USF sophomore Lisa Bahnsen wants to change her grades, and she has teamed up with other students who want to change theirs, too.

Bahnsen is leading an effort to have pluses and minuses added to the current system of letter grades.

"It'll give students a better idea of how they're actually doing, and it will help people who want to go to graduate schools," she said.

Advocates of the change claim that most prestigious undergraduate institutions and many graduate schools use the plus-minus system.
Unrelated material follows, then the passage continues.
DFT results

| formula | system | method | remark | result |
|---|---|---|---|---|
| amorphous HfO2 with 6.7 OH per nm² | reaction O-H* + HfCp2Cl2 → O-Hf(C5H5)Cl2* + CpH (HfCp2Cl2 = dichlorobis(cyclopentadienyl)hafnium) at a full inhibitor layer of butanethiol (bound by BuSH + OH* → C4H9S* + H2O; 3.3 per nm²), 1.19 nm² cell, gas at 10 Pa | transition-state theory on rev-vdW-DF2//r2SCAN+rVV10 | not checked against measurements; a surface atom is drawn up, over an unknown barrier; from a constrained structure, not a true saddle; one patch of a glass that a learned potential made; with estimated vibrations | base-10 logarithm of the per-site net rate in s⁻¹ at 150 °C, assuming no competing reactions -20.9; base-10 logarithm of the per-site net rate in s⁻¹ at 250 °C, assuming no competing reactions -17.4; base-10 logarithm of the per-site net rate in s⁻¹ at 350 °C, assuming no competing reactions -14.9 |
| bare Si0.5Ge0.5(100), with buckled dimers (p(2×2)) | reaction SiCl4 → SiCl3* + Cl*, 1.22 nm² cell, gas at 10 Pa | transition-state theory on rev-vdW-DF2//r2SCAN+rVV10 | this method missed its lab check on sticking probabilities; a by-product's leaving isn't counted; a lower path may exist; one random arrangement of the alloy; the saddle covers only part of the step; with estimated vibrations | base-10 logarithm of the per-site net rate in s⁻¹ at 150 °C, assuming no competing reactions -0.2; base-10 logarithm of the per-site net rate in s⁻¹ at 250 °C, assuming no competing reactions 0.0; base-10 logarithm of the per-site net rate in s⁻¹ at 350 °C, assuming no competing reactions 0.2; base-10 logarithm of the per-site net rate in s⁻¹ at 450 °C, assuming no competing reactions -0.3 |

Its purported benefits include greater accuracy in grading individual students and greater latitude to show differences in performance within groups of students.

"There are times when it (plus-minus) helps make a better differentiation between students who are on the border," said Kofi Glover, a professor in the African Studies department.

But James Eison, director of USF's Center For Teaching Enhancement, says that nobody is looking at the research on the subject.

"There is no research that shows it (plus-minus grading) would benefit students. But there are lots of studies about grades as measures of achievement and about student orientation toward learning versus grades."

Eison, co-author of the book, Making Sense of College Grades, believes that grades have become an overwhelming preoccupation for many students. The addition of plus-minus won't make the grading system more useful or accurate, he says, but will continue to keep the real issue _ learning _ in the background.

"For some students and parents, grades have become central. For some parents, GPA is sort of like a Dow Jones indicator of how the kids are doing," he said.

But according to Eison's research, GPA is not an accurate predictor of post-college success. Nor is it an entree into the job market. Employers are more likely to look at personality and job experience when hiring.

USF junior Mary Estes says she once feared her grades would keep her from succeeding after college.

"When I was a freshman I worried about grades a lot," she said. "I thought, "Oh no. If I don't get A's and B's I'll never get a job and I'll end up on the street and starve.' But I found it too stressful to worry about it too much."

Estes, who is majoring in technical writing, does not favor the proposed grading changes.

But finance major Rob Eckard thinks plus-minus grading is a good idea.

"It would separate students who had a big difference in points," he said. "I'd like there to be a bigger difference between a student who had a 70 and a student who had an 89. There should be more equity in grading."